With time running out to complete the 2010 Global Reading Challenge and desperation setting in, I am turning to the graphic novel to meet the Antarctica component of the challenge.

I was happy to find that the writer/illustrator team of Rucka and Lieber had created two graphic novels with U.S. Marshal Carrie Stetko exiled to McMurdo Station (Mactown) for a past transgression that could have put her in jail for a long time. Antartica might not be that bad. Carrie is also the only law and the only one authorized to carry a weapon on the continent.

As this action thriller opens, Carrie and the station doctor are looking at a body, frozen to the ice, the face obliterated. Five men were in the party, this is the only body. Who is he, where are the others, and why is the body surrounded by core sample holes. As Carrie launches her investigation, other people die and Carrie is attacked, several times.

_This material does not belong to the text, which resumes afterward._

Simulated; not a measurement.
{"material": "amorphous SiO₂/largely crystalline HfO₂ with an oxide layer of 75% Sr and 25% Eu", "family": "dipole layers between amorphous silica and largely crystalline hafnia", "design": {"dopant": "Eu", "codopant": "Sr", "share": 75}, "added_cations_1e14_per_cm2": {"Eu": 1.81, "Sr": 5.44}, "method": "Learned potentials made this structure. NEP89 quenched the two films, and PET-MAD relaxed them, and then, with every mass set to 25 u, melted the middle of the stack at 5000 K, held it at 3200 K for 4.5 ps, cooled it to 1400 K in 9 ps and then to 100 K, and relaxed it. r²SCAN in VASP at 420 eV (PAW, Γ point, dipole correction) then relaxed it for up to 12 steps, towards 0.12 eV/Å. Atoms tagged 0 stayed where the potentials put them, and those tagged 2 moved as one body. A threshold shift is the vacuum step of a blank, which is the same stack with a layer of HfO₂, less this stack's. The learned potential is poor for open 4f shells, so it melted Y in place of Eu, and only the DFT relaxation tells the two apart. There Eu is trivalent, with its 4f electrons held in the core, so their levels are left out of the gap. Our DFT code has no PAW file of Eu, Gd or Yb with 4f in the core, so VASP calculated these cells. The undoped ones are our DFT code's.", "check_against_measurements": "This method missed its check: for six elements, differences between mean shifts were 0.32 V off, where 0.25 was allowed and predicting no change gives 0.44. That supports a large change's direction, and not its size. The other quantities are unchecked. No measured shift was compared for Eu. Measured with Sr alone, in other stacks: the most negative of five caps of unknown dose (Kirsch et al., Applied Physics Letters, 2008), whose shifts were 0.25 to 0.6 V in size (Sivasubramani et al., VLSI Symposium 2007).", "limits": "There is no silicon channel, gate metal or fixed charge, and the layer was put at the interface by hand. The potentials have no explicit long-range electrostatics. PET-MAD's energies favour large dipoles more than r²SCAN's do, so it probably exaggerates differences between layers. The slab's free faces can set its gap. The melt's height is fixed by an assumed volume for each oxide, which the added thickness mostly repeats.", "note": "This is one small glass. Its step scatters from glass to glass by 0.6 to 1.2 V, depending on the layer, so only the mean of many is a prediction. A state's shares are of its weight inside VASP's PAW spheres, and another division would give other shares.", "zero_of_the_shifts": "The blank only adds HfO₂ to HfO₂, which should shift nothing, yet its vacuum step lies 0.26 ± 0.05 V from that of the stack with no layer, for an unknown cause. So the zero of these shifts is unsure by about that much, and those from the blank were mostly more negative than the measured ones.", "threshold_shift_of_all_cells_V": {"mean": -1.008, "standard_error": 0.083, "cells": 128, "mean_from_the_stack_with_no_layer": -0.743}, "r2SCAN": {"vacuum_step_hafnia_less_silica_eV": -0.264, "slab_gap_eV": 4.022, "highest_filled_state_shares": {"O": 0.91, "Si": 0.0, "Hf": 0.09, "Sr": 0.0, "Eu": 0.0}, "lowest_empty_state_shares": {"O": 0.39, "Si": 0.13, "Hf": 0.21, "Sr": 0.06, "Eu": 0.2}, "threshold_shift_V": -1.381, "largest_force_left_eV_per_angstrom": 0.108, "dopants": {"Eu": {"effective_coordination_number": 6.18, "oxygen_bond_angstrom": 2.357, "share_of_its_oxygens_on_Si": 0.29, "share_of_its_oxygens_on_Hf": 0.79}, "Sr": {"effective_coordination_number": 5.31, "oxygen_bond_angstrom": 2.505, "share_of_its_oxygens_on_Si": 0.48, "share_of_its_oxygens_on_Hf": 0.68}}, "Si_O_Si_bridges": 42, "oxygens_on_one_Si": 12, "O_O_bonds": 0}, "structure_from_the_learned_potentials": {"cell_angstrom": [10.5, 10.5, 29.0], "elements": "O O O O O O Si Si Si O O O Si O Si Si Si Si O O O O O Si O O O Si O O Si O O O Si O O O Si O O Si O O O O O Si Si O Si O O O O O Si O O Si O Si O Si Si Si O O Si O O O O Hf Hf O Hf Hf O O Hf O O O Hf O O O O O O O Hf O Hf O O O O O Hf Hf O O O Hf Hf Hf O Hf O Hf O O O Hf O Hf O O O O O Hf O O O O O Hf O O Hf O Hf O O O Hf O O Hf Hf O Sr Eu Sr Sr O O O Eu Sr Sr O O Sr O O O O", "tags": "11001100000011010001100001110101101101101100000100001011100001010101011112222112122221212122212121222122211211112112121221211112221211111111221211111111111111111", "positions_angstrom": [[2.959, 4.617, 13.1], [3.049, 5.706, 10.601], [2.245, 6.961, 5.867], [9.739, 0.756, 5.081], [0.713, 1.215, 10.925], [7.129, 10.068, 10.021], [4.377, 3.445, 6.649], [8.325, 4.834, 6.429], [2.793, 5.748, 6.796], [3.972, 4.904, 6.016], [1.731, 2.239, 8.719], [9.006, 8.667, 5.408], [5.265, 8.351, 13.799], [9.85, 2.17, 13.741], [6.05, 4.673, 8.657], [8.243, 1.99, 13.606], [5.438, 9.182, 6.485], [8.047, 7.608, 6.206], [8.058, 1.578, 6.852], [2.425, 9.821, 11.561], [3.99, 8.046, 10.262], [2.16, 9.079, 7.618], [0.265, 2.458, 6.657], [9.608, 6.411, 8.44], [4.755, 3.789, 8.209], [6.969, 3.918, 9.835], [4.897, 4.532, 15.428], [0.87, 10.12, 11.167], [3.973, 8.956, 5.81], [8.607, 4.692, 11.905], [6.451, 1.424, 6.729], [7.512, 2.419, 12.164], [2.275, 3.292, 11.05], [10.213, 9.863, 7.288], [9.916, 4.897, 10.969], [10.339, 3.577, 10.122], [1.187, 9.284, 5.21], [5.49, 6.012, 9.393], [7.394, 2.445, 16.481], [9.506, 5.06, 7.542], [9.474, 6.112, 10.007], [2.274, 4.826, 11.699], [5.422, 9.258, 8.128], [1.712, 4.614, 7.267], [3.032, 2.526, 6.535], [6.487, 8.022, 6.079], [5.645, 2.652, 6.017], [3.972, 6.581, 9.59], [9.346, 2.083, 5.991], [3.34, 6.514, 8.108], [2.411, 8.58, 6.082], [6.914, 4.845, 7.276], [7.97, 0.416, 13.75], [8.411, 7.38, 7.814], [0.529, 9.397, 9.766], [10.367, 9.694, 12.326], [1.111, 2.552, 10.173], [0.404, 7.352, 8.211], [8.251, 6.157, 5.492], [1.647, 2.975, 7.29], [6.047, 0.08, 5.926], [3.93, 9.407, 11.121], [5.942, 1.275, 8.262], [7.211, 3.891, 11.465], [10.173, 9.781, 5.667], [5.856, 10.426, 9.191], [8.738, 3.546, 5.507], [4.556, 0.143, 10.254], [0.667, 8.96, 8.232], [5.958, 4.451, 12.248], [4.965, 9.333, 15.087], [7.497, 3.63, 17.698], [0.078, 3.997, 18.022], [2.077, 4.407, 22.387], [9.074, 4.401, 22.393], [0.325, 0.266, 22.095], [0.33, 6.991, 23.488], [7.508, 8.306, 19.726], [9.542, 8.516, 15.231], [7.328, 5.516, 22.108], [0.585, 7.926, 16.125], [7.328, 0.267, 22.102], [5.579, 5.847, 23.919], [0.309, 2.987, 21.904], [3.826, 1.738, 23.488], [9.03, 4.297, 20.179], [2.075, 0.598, 23.905], [0.342, 9.57, 17.563], [5.574, 3.035, 23.873], [8.714, 5.434, 15.989], [2.085, 8.291, 23.851], [3.844, 8.24, 21.9], [0.321, 1.739, 23.487], [2.258, 4.005, 15.859], [3.835, 6.993, 23.488], [9.059, 9.482, 20.211], [9.081, 8.288, 23.865], [0.573, 1.281, 18.805], [2.081, 5.851, 23.911], [2.069, 3.037, 23.854], [5.58, 9.652, 22.384], [9.094, 5.417, 17.858], [9.077, 0.593, 23.913], [3.83, 0.267, 22.093], [5.585, 8.289, 23.863], [3.937, 2.898, 16.074], [9.266, 0.13, 18.44], [5.58, 4.402, 22.396], [8.804, 1.728, 19.673], [3.326, 10.425, 15.116], [7.635, 6.558, 18.781], [4.028, 2.856, 19.822], [5.572, 0.592, 23.911], [1.586, 9.542, 15.041], [3.506, 9.048, 18.017], [7.324, 1.739, 23.495], [3.476, 6.318, 19.398], [9.076, 9.652, 22.386], [3.143, 0.924, 16.784], [9.083, 5.845, 23.917], [3.834, 2.988, 21.907], [4.332, 7.047, 13.931], [3.832, 5.515, 22.103], [3.161, 5.775, 14.947], [3.272, 1.144, 19.444], [2.015, 3.85, 20.11], [7.606, 9.462, 18.129], [9.068, 3.036, 23.871], [7.322, 2.986, 21.91], [2.078, 9.656, 22.38], [0.214, 6.63, 17.702], [0.326, 5.513, 22.102], [3.67, 8.165, 19.806], [2.093, 9.351, 20.218], [2.068, 10.436, 18.468], [5.59, 8.926, 20.052], [3.874, 3.67, 17.987], [5.809, 1.777, 19.557], [0.118, 2.962, 19.758], [3.3, 6.439, 16.764], [0.324, 8.238, 21.902], [7.332, 6.992, 23.495], [7.279, 3.047, 19.79], [7.334, 8.237, 21.905], [7.935, 9.218, 11.95], [2.06, 5.201, 18.081], [5.388, 5.611, 17.929], [4.42, 2.578, 12.268], [5.839, 1.985, 16.473], [6.759, 7.878, 13.543], [8.495, 1.296, 16.839], [10.056, 10.394, 14.392], [0.063, 4.283, 14.832], [6.836, 5.551, 14.285], [0.7, 5.278, 11.883], [5.639, 4.284, 20.24], [5.464, 0.033, 17.923], [1.254, 6.481, 14.88], [3.661, 1.683, 14.305], [7.654, 2.938, 14.879], [4.757, 9.308, 12.516]]}, "structure_after_r2SCAN": {"cell_angstrom": [10.5, 10.5, 29.0], "elements": "O O O O O O Si Si Si O O O Si O Si Si Si Si O O O O O Si O O O Si O O Si O O O Si O O O Si O O Si O O O O O Si Si O Si O O O O O Si O O Si O Si O Si Si Si O O Si O O O O Hf Hf O Hf Hf O O Hf O O O Hf O O O O O O O Hf O Hf O O O O O Hf Hf O O O Hf Hf Hf O Hf O Hf O O O Hf O Hf O O O O O Hf O O O O O Hf O O Hf O Hf O O O Hf O O Hf Hf O Sr Eu Sr Sr O O O Eu Sr Sr O O Sr O O O O", "tags": "11001100000011010001100001110101101101101100000100001011100001010101011112222112122221212122212121222122211211112112121221211112221211111111221211111111111111111", "positions_angstrom": [[3.048, 4.46, 12.967], [3.042, 5.684, 10.556], [2.245, 6.961, 5.867], [9.739, 0.756, 5.081], [0.584, 1.199, 10.848], [7.224, 10.022, 9.962], [4.377, 3.445, 6.649], [8.325, 4.834, 6.429], [2.793, 5.748, 6.796], [3.972, 4.904, 6.016], [1.731, 2.239, 8.719], [9.006, 8.667, 5.408], [5.347, 8.202, 13.711], [9.927, 2.028, 13.54], [6.05, 4.673, 8.657], [8.33, 1.842, 13.376], [5.438, 9.182, 6.485], [8.047, 7.608, 6.206], [8.058, 1.578, 6.852], [2.448, 9.952, 11.446], [3.987, 8.043, 10.258], [2.16, 9.079, 7.618], [0.265, 2.458, 6.657], [9.608, 6.411, 8.44], [4.755, 3.789, 8.209], [7.03, 3.907, 9.745], [5.023, 4.226, 15.164], [0.853, 10.132, 11.165], [3.973, 8.956, 5.81], [8.608, 4.665, 11.87], [6.451, 1.424, 6.729], [7.627, 2.316, 11.942], [2.233, 3.246, 10.978], [10.213, 9.863, 7.288], [9.922, 4.889, 10.95], [10.304, 3.592, 10.053], [1.187, 9.284, 5.21], [5.497, 6.01, 9.395], [7.504, 2.192, 16.207], [9.506, 5.06, 7.542], [9.484, 6.134, 10.012], [2.291, 4.761, 11.631], [5.422, 9.258, 8.128], [1.712, 4.614, 7.267], [3.032, 2.526, 6.535], [6.487, 8.022, 6.079], [5.645, 2.652, 6.017], [3.976, 6.579, 9.586], [9.346, 2.083, 5.991], [3.34, 6.514, 8.108], [2.411, 8.58, 6.082], [6.914, 4.845, 7.276], [8.004, 0.282, 13.557], [8.411, 7.38, 7.814], [0.508, 9.364, 9.772], [10.462, 9.662, 12.376], [1.041, 2.53, 10.141], [0.404, 7.352, 8.211], [8.251, 6.157, 5.492], [1.647, 2.975, 7.29], [6.047, 0.08, 5.926], [3.926, 9.405, 11.112], [5.942, 1.275, 8.262], [7.257, 3.807, 11.369], [10.173, 9.781, 5.667], [5.927, 10.406, 9.188], [8.738, 3.546, 5.507], [4.677, 0.115, 10.305], [0.667, 8.96, 8.232], [5.979, 4.31, 12.138], [5.072, 9.126, 15.043], [7.619, 3.344, 17.435], [0.179, 3.702, 17.731], [2.198, 4.067, 22.069], [9.195, 4.061, 22.075], [0.446, -0.074, 21.777], [0.451, 6.65, 23.17], [7.614, 8.037, 19.428], [9.583, 8.185, 14.91], [7.449, 5.176, 21.79], [0.635, 7.646, 15.824], [7.449, -0.073, 21.784], [5.7, 5.507, 23.601], [0.43, 2.647, 21.586], [3.947, 1.398, 23.17], [9.148, 3.988, 19.876], [2.196, 0.258, 23.587], [0.37, 9.403, 17.123], [5.695, 2.695, 23.555], [8.844, 5.214, 15.786], [2.206, 7.95, 23.533], [3.965, 7.9, 21.582], [0.442, 1.399, 23.169], [2.412, 3.757, 15.662], [3.956, 6.652, 23.17], [9.192, 9.174, 19.899], [9.202, 7.948, 23.547], [0.691, 0.952, 18.584], [2.202, 5.511, 23.593], [2.19, 2.697, 23.536], [5.701, 9.312, 22.066], [9.233, 5.156, 17.644], [9.198, 0.252, 23.595], [3.951, -0.073, 21.775], [5.706, 7.949, 23.545], [4.06, 2.6, 15.82], [9.367, -0.145, 18.209], [5.701, 4.061, 22.078], [8.923, 1.442, 19.37], [3.392, 10.158, 14.747], [7.766, 6.293, 18.528], [4.176, 2.484, 19.524], [5.693, 0.252, 23.593], [1.677, 9.24, 14.804], [3.546, 8.715, 17.702], [7.445, 1.398, 23.177], [3.639, 6.038, 19.191], [9.197, 9.312, 22.068], [3.195, 0.624, 16.432], [9.204, 5.505, 23.599], [3.955, 2.648, 21.589], [4.491, 6.847, 13.816], [3.953, 5.174, 21.785], [3.355, 5.515, 14.788], [3.44, 0.788, 19.061], [2.14, 3.505, 19.82], [7.732, 9.205, 17.837], [9.189, 2.696, 23.553], [7.443, 2.645, 21.592], [2.199, 9.316, 22.062], [0.315, 6.4, 17.458], [0.448, 5.173, 21.784], [3.79, 7.894, 19.505], [2.192, 9.059, 19.902], [2.172, 10.129, 18.152], [5.704, 8.64, 19.731], [4.032, 3.337, 17.731], [5.956, 1.455, 19.221], [0.244, 2.661, 19.46], [3.574, 6.158, 16.577], [0.445, 7.898, 21.584], [7.454, 6.652, 23.177], [7.397, 2.734, 19.501], [7.455, 7.897, 21.587], [8.179, 9.032, 11.822], [2.203, 4.927, 17.852], [5.555, 5.27, 17.727], [4.447, 2.437, 12.048], [5.96, 1.693, 16.204], [6.82, 7.795, 13.305], [8.66, 1.037, 16.485], [9.999, 10.291, 14.613], [0.203, 4.032, 14.696], [6.96, 5.431, 14.137], [0.725, 5.239, 11.846], [5.757, 3.937, 19.945], [5.538, -0.316, 17.543], [1.433, 6.208, 14.714], [3.745, 1.464, 14.04], [7.729, 2.78, 14.647], [4.574, 9.229, 12.601]]}, "run_times": ["melt and quench of 2 cells with the learned potential PET-MAD, 64 runs (161 atoms): 1,931 to 5,747 s each on 4 vCPUs (AMD EPYC, Intel Xeon).", "r²SCAN relaxation in VASP, 128 runs (161 atoms): 1,063 to 5,224 s each on 16 vCPUs (AMD EPYC, Intel Xeon).", "HSE06 single point in VASP, 4 runs (161 atoms): 1,303 to 2,457 s each on 16 vCPUs (AMD EPYC, Intel Xeon)."]}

Something happened out on the ice that person or persons unknown do not want revealed.

Whiteout was nominated for several awards -- "Best Writer","Best Penciller/Inker or Penciller/Inker Team" and "Best Limited Series,Eisner Awards, and in 2000 it was nominated for the "Best Graphic Album" Eisner Award (Wikipedia). The 2009 movie, on the other hand, was panned. Rotten Tomatoes gave it a 7% approval.

I thought the McGuffin -- what was found on the ice -- was implausible and the weakest part of the story. Despite that weakness (my perception), which only shows up at the end, it deserved all the award nominations. Rucka's lean writing and Lieber's stark illustrations blended to make an exciting read.

I do not read many graphic novels and am selective what I choose to purchase. What I admire about a good graphic novel, like Whiteout, is the ability to convey so much in so little space. Several panels in a graphic novel can represent a page or more of written text. The eye has to take in the illustrations, the words, and the way the words are lettered. The reader has to supply the description for what the eye sees in the illustration. The illustrator has to create a scene that matches what a writer is trying to describe, The letterer has to convey the emotion of the words. It is a remarkable collaborative achievement to create a good graphic novel.

Highly recommended IF you like graphic novels AND you like action thrillers.

2 comments:

  1. Mack - Thanks for this review. And thank you (even if it was out of desperation ;-) ) for discussing a graphic novel. They really do have a place, and (I suppose this is the educator in my), graphic novels intended for younger people can be marvelous at getting them to read. And as you say, a well-done graphic novel really does tell quite a lot in just a little space. I admire that, too.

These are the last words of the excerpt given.